San Francisco Bay community food web

February 4, 2009 proopnarine 1 comment

SFBay_Metanetwork_circo_green

Now that’s complex! This is a rendering of the metanetwork for the San Francisco Bay food web. The network consists of 163 nodes, each node being a guild. In total, they represent ~1,600 species of invertebrates and fish, as well as four nodes representing various types of autotrophic producers. There are 5,024 links or trophic interactions between the guilds. The dataset currently excludes birds and marine mammals. Those data are being incorporated even as I type! So, when faced with this level of complexity, how does one determine if the system is resilient, or vulnerable to the removal or addition of specific types of species, or can withstand the effects of climate change?

The figure was produced by one of my graduate students, Rachel Hertog, who has done a tremendous amount of work on this project, as well as the Dominican Republican paleocommunities. The data come almost entirely from the collections of the California Academy of Sciences, notably the Dept. of Invertebrate Zoology & Geology, and the Dept. of Ichthyology.

Nonlinear cascades

December 26, 2008 proopnarine Leave a comment

All the simulations described so far are of bottom-up perturbations to the basal level producer guilds. Network theory predicts that given networks such as food webs, with power law-like link distributions, the networks should be robust against random removal (extinction) of nodes, while being highly vulnerable to the removal (perhaps targeted) of highly linked (hub) nodes. This of course is a topological prediction, since it in no way incorporates dynamics of link strengths, compensatory modification of link strengths, or extinction thresholds (e.g. those Allee effects). Then, why do the CEG predictions and simulations of topological effects have a gradually, mildly exponential, rate of increase of secondary extinctions as the number of nodes removed is increased? The answer is two-part:

  1. The probability of link loss increases with the in-degree of the consumer. Therefore most of the links being lost at any given level of perturbation are lost by highly linked species. But those species are also the most resistant to extinction.
  2. The probability of secondary extinction increases almost linearly for consumers of very low degree, but almost not at all for the most highly linked species, until levels of perturbation are very high. Therefore most of the extinctions that occur at low to mid- levels of perturbation are of poorly connected species.
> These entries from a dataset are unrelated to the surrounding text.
DFT results

1. RbLiPaS3 (space group Cmcm, #63): r2SCAN+rVV10 shifted to the HSE06 gap long-wavelength refractive index 2.10, high-frequency dielectric constant 4.40, refractive index at 589 nm 2.19, long-wavelength birefringence 0.170, birefringence at a wavelength of 589 nm 0.207, direct absorption onset at α = 1 μm⁻¹ 2.37 eV
2. ordered Hg0.25Zn0.75Te (space group Pmn2_1, #31): r2SCAN+rVV10 shifted to the HSE06 gap long-wavelength refractive index 2.85, high-frequency dielectric constant 8.10, refractive index at 589 nm 3.22, long-wavelength birefringence 0.035, birefringence at a wavelength of 589 nm 0.097, direct absorption onset at α = 1 μm⁻¹ 1.73 eV
3. RbScGeS3 (space group P2_1/m, #11): r2SCAN+rVV10 shifted to the HSE06 gap long-wavelength refractive index 2.56, high-frequency dielectric constant 6.53, refractive index at 589 nm 2.96, long-wavelength birefringence 0.476, birefringence at a wavelength of 589 nm 0.969, direct absorption onset at α = 1 μm⁻¹ 1.87 eV
4. Sr6MnO8 (space group Fm-3m, #225): r2SCAN+U shifted to the HSE06 gap long-wavelength refractive index 1.90, high-frequency dielectric constant 3.61, refractive index at 589 nm 1.97, Abbe number (ν_d) 18, direct absorption onset at α = 1 μm⁻¹ 3.62 eV, theoretical absorption onset relative to the band gap 0.27 eV
5. Sr2ZrMoO6 (space group P2_1/c, #14): r2SCAN+U shifted to the HSE06 gap long-wavelength refractive index 2.23, high-frequency dielectric constant 4.97, refractive index at 589 nm 2.05, long-wavelength birefringence 0.078, birefringence at a wavelength of 589 nm 0.454, direct absorption onset at α = 1 μm⁻¹ 1.77 eV
6. Na6ICl5 (space group C2/m, #12): r2SCAN+rVV10 shifted to the HSE06 gap long-wavelength refractive index 1.65, high-frequency dielectric constant 2.72, refractive index at 589 nm 1.67, long-wavelength birefringence 0.001, birefringence at a wavelength of 589 nm 0.001, Abbe number (ν_d) 41
7. K5PdAuO2 (space group P4/mmm): r2SCAN+rVV10 shifted to the HSE06 gap long-wavelength refractive index 2.20, high-frequency dielectric constant 4.85, refractive index at 589 nm 2.17, long-wavelength birefringence 0.004, birefringence at a wavelength of 589 nm 0.085, direct absorption onset at α = 1 μm⁻¹ 1.10 eV
8. Fr3CeF6 (space group C2/m): r2SCAN+U shifted to the HSE06 gap long-wavelength refractive index 1.52, high-frequency dielectric constant 2.30, refractive index at 589 nm 1.53, long-wavelength birefringence 0.003, birefringence at a wavelength of 589 nm 0.003, Abbe number (ν_d) 73
9. K2SbCl5 (space group P2_1/c, #14): r2SCAN+rVV10 shifted to the HSE06 gap long-wavelength refractive index 1.86, high-frequency dielectric constant 3.46, refractive index at 589 nm 1.92, long-wavelength birefringence 0.079, birefringence at a wavelength of 589 nm 0.091, Abbe number (ν_d) 22
10. NaAgSn2Br6 (space group R3, #146): r2SCAN+rVV10 shifted to the HSE06 gap long-wavelength refractive index 2.16, high-frequency dielectric constant 4.68, refractive index at 589 nm 2.31, long-wavelength birefringence 0.027, birefringence at a wavelength of 589 nm 0.040, Abbe number (ν_d) 10
11. CuSe4S2Br2 (space group P-1, #2): r2SCAN+rVV10 shifted to the HSE06 gap long-wavelength refractive index 2.79, high-frequency dielectric constant 7.76, refractive index at 589 nm 2.88, long-wavelength birefringence 0.665, birefringence at a wavelength of 589 nm 1.057, direct absorption onset at α = 1 μm⁻¹ 1.40 eV
12. C24H46Cl2P2Pt (space group P-1, #2): r2SCAN+rVV10 shifted to the HSE06 gap long-wavelength refractive index 1.71, high-frequency dielectric constant 2.92, refractive index at 589 nm 1.73, long-wavelength birefringence 0.065, birefringence at a wavelength of 589 nm 0.074, Abbe number (ν_d) 45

First-principles data

Compound, Space group, Functional, Fermi-level DOS including spin-orbit effects [per eV per atom]
Sc₃RhAl₃Sn₂, P-62m, r2SCAN, 0.30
When the reaction [C4H7O2]* + MoCl5 → Cl* + [C4H7O2]MoCl4 at a full inhibitor layer of butanoic acid (bound by nPrCOOH + OH* → C4H7O2* + H2O; 3.4 per nm²) on amorphous SiO2 with 4.1 OH per nm² (1.45 nm² cell, gas at 10 Pa) is calculated with transition-state theory on optB88-vdW//r2SCAN+rVV10 (remark: not checked against measurements; an unconfirmed saddle; one patch of a glass that a learned potential made; the separated products may be too high; the slab has a lower form; with estimated vibrations), the log10 of the net rate per site in s⁻¹, ignoring competing reactions (250 °C) is -5.6, the log10 of the net rate per site in s⁻¹, ignoring competing reactions (400 °C) is -4.3 and the log10 of the net rate per site in s⁻¹, ignoring competing reactions (550 °C) is -3.6.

Computed values

mBJ predicts that CuSrF$_3$ (P2/m) (remark: doubtful) has a hole mass (harmonic mean over directions) of 6.155 m_e. GFN1-xTB (tight binding) predicts that germanium-I has a volume of 24 Å³ per atom. In the lab, Ge (Fd-3m) shows a volume of 22.63 Å³/atom (diffraction). DFT-PBE gives PdCo (Pm) ([001]–[010] shear strain: +2.25%) a magnetic moment of 1.1 μB per atom. Experiment gives unstrained PdCo (Fm-3m) a saturation moment per atom of 1.16 μB (extrapolated to 0 K and infinite field, magnetic induction). DFT-PBE gives NiCo$_3$Si$_4$ (R3) a formation energy of -0.6 eV per atom. DFT-r2SCAN gives manganese(II) sulfide (P6$_3$/mmc) (at p = 20 GPa) a magnetic moment of 0.0 μB per atom. PET-MAD-S 1.6 (machine-learned potential) gives magnesia (P4$_2$/mnm) (keeping the ZnO lattice) (remark: without LO-TO splitting) a highest zone-center phonon of 621 cm⁻¹. Experimentally, unstrained MgO (rocksalt, Fm-3m) has a highest zone-centre phonon of 396 cm⁻¹ (single crystal, 300 K, infrared spectroscopic ellipsometry). PET-OMat-S (machine-learned potential) gives antiperovskite CdCNi$_3$ (Pm$\bar{3}$m) a volume of 11 Å³ per atom. CHGNet 0.3.0 (machine-learned potential) predicts that cadmium diarsenide (I4$_1$22) (+2% (001) biaxial strain) (remark: without LO-TO splitting) has a highest zone-center phonon of 193 cm⁻¹. DFT-PBEsol gives Ti$_2$Ni (Fm$\bar{3}$m) a density of states within about 0.2 eV of the Fermi level of 1.795 states/eV per atom, a shear modulus (Hill average) of 12.03 GPa, a Young's modulus (Hill average) of 34.99 GPa, an elastic constant C11 of 164.9 GPa, an elastic constant C12 of 111.2 GPa and an elastic constant C44 of 6.54 GPa. PET-MAD-S 1.6 (machine-learned potential) predicts that Ga2B3N3P2 (Cm) (at 10 GPa) has a volume of 10 Å³ per atom. DFT-r2SCAN predicts that ordered Ge$_{0.9}$Si$_{0.1}$ (I$\bar{4}$m2) (+2.4% (001) biaxial strain) has a volume of 23 Å³ per atom. DFT-r2SCAN predicts that Cd3S2Te (P3m1) has a shear modulus (Hill average) of 15.85 GPa, a Young's modulus (Hill average) of 43.16 GPa, an elastic constant C11 of 78.75 GPa, an elastic constant C12 of 40.30 GPa and an elastic constant C13 of 36.24 GPa.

When B occupying Si sites at the (131) twin plane in C54 TiSi2 (1.37 solute atoms per nm², axes named a < b < c) is calculated with r²SCAN (remark: not checked against measurements), the segregation energy from the same sort of site in bulk TiSi2 (negative if bound) (most stable site) is -1.08 eV.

DFT results

## Y₃GaAl₃P₇ [R3m]
HSE06 results
mass density: 3.068 g/cc
nearest-neighbor distance averaged over all atoms: 2.456 Å
lattice constant a: 4.037 Å
unit-cell edge length c: 72.96 Å
mean Y-site bond distance (CN = 4): 2.661 Å

## Fe₂Pd₉Bi [I4/mmm], I4/mmm order with 56% unlike pairs
r2SCAN results
mass density: 11.53 g/cc
nearest-neighbor distance averaged over all atoms: 2.719 Å
lattice constant a: 5.591 Å
unit-cell edge length c: 23.55 Å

Computed values

r2SCAN+U predicts that CeSrNaBr6 [P-31c, No. 163] has an other spins edge below the valence band top of 1.26 eV and an other spins edge above the conduction band bottom of 0.86 eV.
r2SCAN+U predicts that V2Cr2OF6 [Fd-3m, No. 227] has an other spins edge below the valence band top of 0.33 eV and an other spins edge above the conduction band bottom of 1.29 eV.
r2SCAN+U gives Ti3Fe2P6O24Te [P1, No. 1] an other spins edge below the valence band top of 1.97 eV and an other spins edge above the conduction band bottom of 0.16 eV.
r2SCAN+rVV10 gives U3HgRb2Se8 [P1, No. 1] an other spins edge below the valence band top of 0.47 eV and an other spins edge above the conduction band bottom of 0.26 eV.
r2SCAN+rVV10 gives C12H28Cl2CuN4O10 [P-1, No. 2] an other spins edge below the valence band top of 0.91 eV and an other spins edge above the conduction band bottom of 2.83 eV.
r2SCAN+U+rVV10 gives MnNiRb2Cl6 [R-3m, No. 166] an other spins edge below the valence band top of 0.47 eV and an other spins edge above the conduction band bottom of 2.05 eV.
r2SCAN+U predicts that CrSr2NaF8 [P21/c, No. 14] has an other spins edge below the valence band top of 1.92 eV and an other spins edge above the conduction band bottom of 0.86 eV.
r2SCAN+U predicts that Li3VH2P2O9 [C2/m, No. 12] has an other spins edge below the valence band top of 1.62 eV and an other spins edge above the conduction band bottom of 1.26 eV.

Simulation summary

DFT-HSE06 gives Ba4VN4 (No. 2) a calculated lowest direct bandgap of 0.47 eV and a calculated E_gap with SO coupling of 0.37 eV. DFT-r2SCAN predicts that NaCaAlF6 (No. 163) has a crystal density of 2.98 g/cm³, an energy above the convex hull of competing phases of 14 meV per atom and a cohesion energy of 5.15 eV/atom. DFT-r2SCAN predicts that chalcopyrite silver aluminum selenide (No. 122) has an electronic contribution to the dielectric constant from r2SCAN of 6.12. DFT-r2SCAN predicts that the (100) Gd3Ni6Sn2 surface (No. 229) has an E_surf of 1.39 J/m^2. DFT-HSE06 predicts that Al3BC3 (No. 194) has a calculated lowest direct bandgap of 3.23 eV, a crystal density of 2.67 g/cm³ and an energy above the convex hull of competing phases of 6 meV per atom. In the lab, Al3BC3 (phase not stated) shows a density of 2.58 g/cm³ (ceramic). r²SCANh predicts that SrZr(AsO4)2 (No. 12) has a calculated energy gap of 5.21 eV. the study of a molecule's splitting in DFT (r²SCAN, on a path from the gas that only a learned potential relaxed) predicts that the (102) surface of InAlN2 (I-42d) (remark: on (102)) has a r2SCAN E_act for surface dissociation of H2 (gas-phase initial state) of 0 eV. DFT-r2SCAN gives the (0001) surface of BiGaTeO6 (P312) a r2SCAN energy change on adsorption of H2 without dissociation of -0.08 eV. r²SCAN+rVV10 predicts that Tl3GeTe3 (No. 2) has a magnetic moment per atom of 0.00 μ_B/atom. r²SCAN+rVV10 gives Ga3SiCN3 (No. 31) a magnetic moment per atom of 0.00 μ_B/atom. r²SCAN+rVV10 predicts that ordered Mg0.5Hg0.25Cd0.25Se (No. 115) has a ΔHf of -0.96 eV/atom. DFT-r2SCAN gives YRhGe (Pnma) an average volume per atom of 18.7 Å^3/atom.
Calculated properties

## ZnInGaO4 (#160), substitutional Nb impurity at the In site, ordered model, charge +2
r2SCAN results
on-site IFC of Nb (softest axis): 15.1 eV/Å²
on-site IFC of Nb (intermediate axis): 26.2 eV/Å²
on-site force constant of Nb along the stiffest direction: 26.2 eV/Å²

## zinc blende SiC, substitutional Nb impurity at the Si site, charge +1
PBEsol results
remark: from a small supercell, whose images affect the defect strongly
isotropic on-site force constant of Nb: 29.0 eV/Å²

Simulation summary

r2SCAN predicts that Ra<sub>3</sub>BaN<sub>4</sub>H<sub>4</sub> (#107) has a net spin moment of 0.00 Bohr magnetons per atom.
r2SCAN gives Li<sub>2</sub>NiSi (#216) an energy width of the hyperbolic regime of 0.00 eV, a chroma √(a*² + b*²) of 20, a CIELAB lightness of 82, a CIELAB red–green component of -3, a CIE b* of 19 and a smallest eigenvalue of the plasma frequency tensor of 7.05 eV.
r2SCAN predicts that BaCN<sub>2</sub> (#160) has a maximum phonon frequency ω<sub>max</sub> at the Gamma point (no NAC) of 2157 cm-1, an absolute Raman efficiency of the dominant line in the 120–400 cm⁻¹ window of 649.6 10⁻⁹ per cm and steradian, a Raman efficiency summed over all non-longitudinal modes between 120 and 400 cm⁻¹ of 1260.1 10⁻⁹ per cm and steradian and an area of the most intense Raman band in the 120–400 cm⁻¹ range as a percentage of the full-spectrum area of 47 %. Experimentally, BaCN2 (tetragonal, I4/mcm) has a highest zone-centre phonon of 1960 cm⁻¹ (powder, FT-IR).
phonons alone in PBEsol, at 300 K predicts that KSc3Bi2Te2 (R-3m) has an electron mean free path at 300 K of 13.6 nm.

Simulation summary

* β-Si3N4 [P63/m], interstitial N, charge -2, spin 1/2, about C1 symmetry, nucleus: N with 3 Si at 1.76 to 1.83 Å, part of the defect and with the most spin: PBEsol on HSE06 geometries (remark: this charge is never the stable one) ¹⁴N Fermi contact hyperfine constant 13.4 MHz, nitrogen-14 anisotropic hyperfine parameter (A∥ − a)/2 25.9 MHz, ¹⁴N nuclear quadrupole coupling constant 2.51 MHz, Voronoi atomic spin population ρ 0.466 electrons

We ran HSE06 on the (100) facet of NbAsO5 (niobyl arsenate) (P4/n) (16.5 Å film) and found that its calculated Eg (direct) is 4.221 eV.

The nonlinear increase seen in the CEG simulations is therefore likely a response to a threshold being reached where highly linked consumers, though still robust to topological extinction, initiate significantly devastating top-down cascades because of compensatory increases of link or interaction strengths.

It is also therefore reasonable to hypothesize that very high levels of secondary extinction at low perturbation levels is the result of having a few highly connected, upper-level consumers. This could explain the great difference, at those perturbation levels, between the topological expectations and the simulations. Should low diversity communities, or communities with low diversities of high trophic level consumers, then be limited to those consumers being very specialized?